According to the public relations office of 34th Fajr International Film Festival, Alexander Sokurov, the famous Russian director will come to Iran in next week for participating in 34th Fajr International Film Festival which is held 20th to 25th April.
One of the programs of this edition of the festival in “Special Screenings and Events” is and screening the documentary of “Franco Fonia” directed by Alexander Sokurov about Louvre Museum. Alexander Sokurov will come to Iran for screening of this documentary, also for having a speech in Cinema-Theatre Faculty for students.
Alexander Sokurov was born in 1951 in Podorvikha, Irkutsk Oblast, in Siberia, Alexander Sokurov is one of the most celebrated auteurs of our times.
Born into a military officer’s family, he graduated from the History Department of the Nizhny Novgorod University in 1974 and entered one of the VGIK studios the following year. There he became friends with Tarkovsky and was deeply influenced by his film MIRROR. Most of Sokurov’s early features were banned by Soviet authorities. During his early period, he produced numerous documentaries, including THE DIALOGUES WITH SOLZHENITSYN and a reportage about Grigori Kozintsev’s flat in St Petersburg. His film MOURNFUL UNCONCERN was nominated for the Golden Bear at the 37th Berlin International Film Festival in 1987.
MOTHER AND SON (1997) was his first internationally acclaimed feature film. It was entered into the 20th Moscow International Film Festival where it won the Special Silver St. George. It was mirrored by FATHER AND SON (2003). Susan Sontag included two Sokurov features among her ten favorite films of the 1990s, saying: “There’s no director active today whose films I admire as much.” In 2006, he received the Master of Cinema Award of the International Filmfestival Mannheim-Heidelberg.

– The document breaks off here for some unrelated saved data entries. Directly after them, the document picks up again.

Relaxed surfaces of Ag3MnI6O18 (P-1)

Miller indices refer to the conventional cell with roughly a = 6.6 Å, b = 6.9 Å, c = 10.0 Å, alpha = 73.5°, beta = 72.2°, gamma = 81.3°. A slab's termination, or an adsorbate's site, needn't be the most stable one. Unless it was free, the lattice is the bulk crystal's, which may come from another functional.

A (001) slab (12 Ag, 24 I, 4 Mn and 72 O atoms, net moment 16 μB), relaxed in r2SCAN:
112
Lattice="6.8862 0 0 -1.8835 13.0894 0 0 0 32.8658" pbc="T T F"
O 5.678 2.267 7.599
O 4.652 8.799 7.577
Ag 0.003 0.055 7.801
O 2.662 12.922 7.842
O 3.567 6.243 7.999
I 4.117 1.592 8.193
I 3.178 8.015 8.207
O 2.088 10.196 8.735
O 3.12 3.642 8.771
Ag 0.422 3.29 9.217
Ag -0.671 9.658 9.186
O 1.5 1.047 9.269
O 0.61 7.658 9.306
O 4.57 11.373 9.471
O 5.583 4.835 9.556
I 3.816 4.898 9.901
I 2.786 11.394 9.887
O 4.62 1.43 9.963
O 3.7 8.008 9.995
O 1.281 5.291 10.606
O 0.3 11.814 10.589
I 0.246 6.78 10.847
I 1.189 0.219 10.897
O 3.809 3.726 11.416
O 2.826 10.286 11.404
O -0.316 2.62 11.721
O -1.312 9.203 11.744
Mn 4.435 1.969 11.805
Mn 3.431 8.48 11.817
O 2.309 1.21 11.927
O 1.317 7.745 11.986
O 5.047 0.175 12.192
O 4.075 6.708 12.212
I 0.782 3.658 12.772
I -0.178 10.204 12.773
O -0.292 5.101 13.033
O -1.21 11.698 13.003
O 4.16 2.405 13.662
I 4.066 5.537 13.681
O 3.175 8.948 13.659
I 3.13 12.096 13.667
O 1.359 12.119 14.044
O 2.296 5.537 14.078
O 0.53 2.822 14.375
O -0.448 9.41 14.391
Ag 0.649 7.227 14.545
Ag 1.598 0.681 14.576
O 5.675 0.193 14.887
O 4.719 6.739 14.891
I 4.807 2.379 15.398
I 3.837 8.924 15.393
O 4.229 4.13 15.641
O 3.248 10.672 15.63
O 3.32 1.69 16.156
O 2.363 8.227 16.166
Ag 1.914 3.913 16.422
Ag 0.95 10.427 16.444
O 0.502 6.114 16.7
O -0.456 12.65 16.71
O -0.384 3.668 17.235
O -1.365 10.21 17.225
I 5.913 5.416 17.472
I 4.944 11.961 17.468
O 5.959 1.058 17.979
O 5.031 7.601 17.975
Ag 3.15 0.57 18.289
Ag 2.215 7.114 18.321
O 3.312 4.93 18.475
O 2.334 11.518 18.491
O 1.505 2.222 18.822
O 0.568 8.804 18.787
I -0.266 2.244 19.199
O -0.311 5.392 19.206
I -1.202 8.804 19.184
O -1.295 11.935 19.204
O 3.157 9.24 19.833
O 4.074 2.643 19.863
I 3.042 4.136 20.093
I 2.082 10.682 20.094
O 6.587 1.076 20.674
O 5.676 7.632 20.654
O 2.439 0.041 20.939
O 1.548 6.595 20.88
Mn -0.567 5.86 21.049
O 4.177 5.137 21.122
O 3.181 11.72 21.144
Mn -1.57 12.371 21.06
O -0.944 10.614 21.45
O 0.039 4.055 21.461
I 3.559 1.032 21.968
I 2.618 7.56 22.019
O 2.565 2.526 22.277
O 1.584 9.05 22.26
O -0.835 6.332 22.87
O -1.755 12.91 22.903
I 0.078 2.947 22.979
I -0.951 9.442 22.964
O 4.167 9.505 23.31
O 5.181 2.968 23.395
O 3.248 0.204 23.597
O 2.254 6.682 23.559
Ag 2.442 11.051 23.649
Ag 3.536 4.682 23.68
O 0.776 4.144 24.131
O -0.256 10.698 24.095
I -0.313 6.325 24.659
I -1.252 12.748 24.673
O -0.703 8.097 24.867
O 0.202 1.418 25.024
Ag 4.745 1.196 25.065
O 5.099 5.541 25.289
O 4.072 12.074 25.267

A (021) slab (12 Ag, 24 I, 4 Mn and 72 O atoms, net moment 16 μB), relaxed in r2SCAN with the first 45 atoms held:
112
Lattice="6.6121 0 0 1.5427 18.5673 0 0 0 27.5903" pbc="T T F"
Ag 1.436 7.849 11.547
I 7.221 17.972 11.458
O 6.074 3.881 11.628
O 6.955 10.014 11.641
O 2.426 18.244 11.761
O 5 14.812 11.887
I 3.846 16.303 11.913
I 4.492 6.107 12.136
O 1.843 2.606 12.247
O 3.705 7.745 12.322
O 6.369 12.599 12.278
Mn 6.852 14.459 12.284
O 7.334 16.319 12.29
I 1.056 4.244 12.432
I 3.245 12.616 12.655
O 2.092 14.107 12.681
O 4.665 10.674 12.807
O 5.205 0.337 12.928
O 6.086 6.47 12.94
Ag 4.112 2.502 13.021
I 6.482 10.946 13.11
O 3.648 5.212 13.492
O 2.154 11.502 13.604
O 4.117 16.871 13.612
Ag 0.981 0.712 13.979
O 5.999 3.119 14.346
O 1.351 8.489 14.353
O 6.468 14.778 14.465
I 3.634 9.044 14.847
Ag 6.004 17.489 14.936
O 3.368 1.086 15.03
O 4.03 13.52 15.017
O 5.451 9.317 15.15
O 1.413 5.884 15.277
I 6.871 7.375 15.303
I 2.448 15.747 15.525
O 6.411 12.245 15.636
O 2.782 3.671 15.668
Mn 3.265 5.531 15.673
O 3.747 7.391 15.679
O 1.661 17.385 15.711
I 5.624 13.883 15.822
I 6.27 3.688 16.044
O 5.117 5.179 16.07
O 1.078 1.746 16.197
O 4.926 2.261 7.583
O 7.183 7.861 7.582
Ag 5.142 0.044 7.835
O 5.344 14.392 7.839
I 2.769 8.376 8.11
O 2.954 12.902 8.144
O 2.495 0.334 8.301
Ag 4.64 16.665 8.336
O 0.532 5.202 8.384
I 6.036 6.723 8.414
O 4.567 8.658 8.39
I 1.252 14.976 8.612
O 7.043 16.619 8.734
O 2.872 6.672 8.818
O 5.433 11.718 8.813
O 1.869 2.985 8.881
Mn 2.3 4.829 9.039
I 4.497 13.263 9.031
O 4.181 4.504 9.1
I 5.321 2.991 9.185
O 2.827 15.561 9.326
O 0.141 1.093 9.448
O 2.222 9.315 9.536
I 1.963 1.322 9.713
Ag 0.977 11.515 9.729
O 6.207 7.164 10.144
O 7.202 14.155 10.082
O 4.262 1.962 10.26
Ag 4.619 9.836 10.522
O 2.934 12.028 10.963
O 4.937 17.42 10.955
O 1.914 5.142 11.055
O 3.156 9.982 16.31
O 4.027 16.083 16.34
I 2.888 2.003 16.518
Ag 2.059 12.12 16.475
O 1.578 14.813 16.856
O 5.182 2.559 16.953
O 7.165 7.979 16.975
Ag 5.405 10.08 17.567
O 5.91 18.063 17.689
O 2.795 5.92 17.798
O 3.988 12.833 17.766
I 0.042 0.121 18.302
Ag 2.432 8.455 18.34
O 1.284 10.649 18.426
O 1.879 0.315 18.456
O 0.535 4.437 18.514
O 5.975 15.474 18.74
I 4.862 17.082 18.841
O 3.002 3.363 18.891
I 5.53 6.699 18.926
Mn 7.806 15.181 18.908
O 4.604 8.263 19.143
O 7.273 13.297 19.069
O 1.663 16.997 19.099
I 2.162 4.935 19.198
I 4.113 13.304 19.503
O 2.989 14.786 19.516
Ag 5.263 3.211 19.596
O 5.579 11.332 19.609
O 6.184 1.133 19.696
O 7.069 7.071 19.806
I 7.378 11.628 19.844
O 4.664 5.563 20.077
O 2.974 12.134 20.301
O 5.366 17.649 20.427

A (-112) slab (12 Ag, 24 I, 4 Mn and 72 O atoms, net moment 16 μB), relaxed in r2SCAN:
112
Lattice="10.2034 0 0 3.5177 12.9215 0 0 0 27.5976" pbc="T T F"
O 7.538 1.841 6.981
O 5.517 4.934 7.284
O 12.097 7.928 7.856
O 5.059 10.985 8.303
O 10.492 5.635 8.539
I 3.436 8.761 8.485
O 11.474 12.438 8.535
I 7.178 1.174 8.578
O 1.008 2.892 8.572
O 6.191 7.877 8.843
O 8.385 9.572 8.809
I 9.766 3.899 8.89
I 5.595 5.023 9.05
I 6.515 11.526 9.221
Ag 3.505 12.869 9.175
Ag 3.204 2.442 9.303
Mn 11.895 6.557 9.301
I 7.936 7.869 9.287
Ag 10.481 10.439 9.304
O 7.389 5.159 9.415
O 8.618 1.901 9.525
O 5.312 3.25 9.537
O 12.866 10.036 9.465
O 2.311 0.247 9.655
O 3.478 7.356 9.701
O 8.674 12.106 10.392
O 2.228 5.191 10.474
O 10.748 7.839 10.461
O 9.816 4.047 10.715
O 6.092 10.71 10.815
O 7.847 8.09 11.103
O 6.573 1.277 11.438
O 2.286 2.665 11.526
O 13.332 12.593 11.747
O 5.771 5.848 11.817
O 11.271 10.754 11.767
I 1.671 4.284 12.021
O 5.052 8.611 11.981
Ag 4.927 3.075 12.132
Ag 8.082 5.573 12.174
I 9.022 12.201 12.168
Ag 1.833 0.444 12.251
I 8.096 1.833 12.333
I 4.39 6.901 12.296
I 10.551 8.165 12.269
Mn 6.662 9.559 12.283
I 13.016 10.876 12.282
O 8.263 10.535 12.639
O 4.179 0.39 12.74
O 12.309 8.261 12.725
O 3.271 4.746 12.832
O 10.217 6.46 12.812
O 7.352 3.388 12.875
O 10.178 2.362 13.484
O 5.484 11.048 13.52
O 7.607 0.827 13.81
O 7.154 8.444 13.787
O 4.583 6.908 14.113
O 12.795 11.144 14.077
O 7.409 5.882 14.723
O 4.544 2.81 14.786
O 1.287 4.524 14.766
O 2.453 1.009 14.873
O 10.582 8.881 14.858
O 10.016 11.657 14.959
I 4.21 1.105 15.329
I 10.371 2.37 15.302
I 6.665 7.438 15.264
Ag 2.725 8.827 15.346
I 5.263 11.315 15.315
Mn 11.617 12.632 15.315
Ag 6.679 3.697 15.423
I 9.257 9.991 15.43
Ag 9.834 6.195 15.466
O 9.709 0.659 15.617
I 2.886 4.986 15.577
O 8.99 3.422 15.78
O 7.008 11.438 15.831
O 4.947 9.599 15.85
O 2.271 6.605 16.072
O 8.188 7.993 16.16
O 6.914 1.18 16.495
O 12.187 11.482 16.782
O 4.946 5.224 16.883
O 4.013 1.431 17.136
O 2.33 4.079 17.123
O 9.605 10.085 17.205
O 1.08 1.914 17.897
O 12.451 9.023 17.943
O 9.449 6.02 18.06
O 6.144 7.37 18.073
O 5.413 12.155 18.132
O 7.372 4.112 18.183
I 6.826 1.401 18.31
Mn 2.866 2.713 18.296
Ag 11.558 6.828 18.294
Ag 7.798 11.752 18.294
Ag 4.57 9.322 18.423
I 11.764 10.665 18.377
I 9.167 4.247 18.548
I 4.996 5.371 18.707
O 8.57 1.393 18.755
O 9.894 12.619 18.789
O 3.55 6.378 19.026
I 7.583 8.096 19.02
I 1.122 0.51 19.112
O 4.269 3.635 19.058
O 6.805 9.754 19.062
O 13.22 11.207 19.295
O 2.664 1.342 19.742
O 9.244 4.336 20.313
O 7.223 7.43 20.617

A (1-10) slab (9 Ag, 18 I, 3 Mn and 54 O atoms, net moment 12 μB), relaxed in r2SCAN:
84
Lattice="10.0173 0 0 -3.9524 9.4068 0 0 0 30.954" pbc="T T F"
O 3.289 0.045 7.839
O 3.769 7.557 7.79
I 2.383 8.719 7.849
O 7.125 0.918 8.012
I 2.723 1.378 8.862
O 1.831 8.459 9.548
Ag 5.04 7.268 9.561
O 7.768 3.445 9.656
O 1.359 0.742 9.867
O 4.073 1.578 10.102
O -2.807 7.159 10.308
I 8.127 1.825 10.351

Sokurov is a Cannes Film Festival regular, with four of his movies having debuted there. However, until 2011, Sokurov didn’t win top awards at major international festivals. For a long time, his most commercially and critically successful film was the semi-documentary RUSSIAN ARK (2002), acclaimed primarily for its visually hypnotic images and single unedited shot.
Sokurov has filmed a tetralogy exploring the corrupting effects of power. The first three installments were dedicated to prominent 20th-century rulers: MOLOCH (1999), about Hitler, TAURUS (2000), about Lenin, and THE SUN (2004) about Emperor Hirohito. In 2011, Sokurov shot the last part of the series, FAUST, a retelling of Goethe’s tragedy. The film, depicting instincts and schemes of Faust in his lust for power, premiered on 8 September 2011 in competition at the 68th Venice International Film Festival. The film won the Golden Lion, the highest award of the Venice Festival.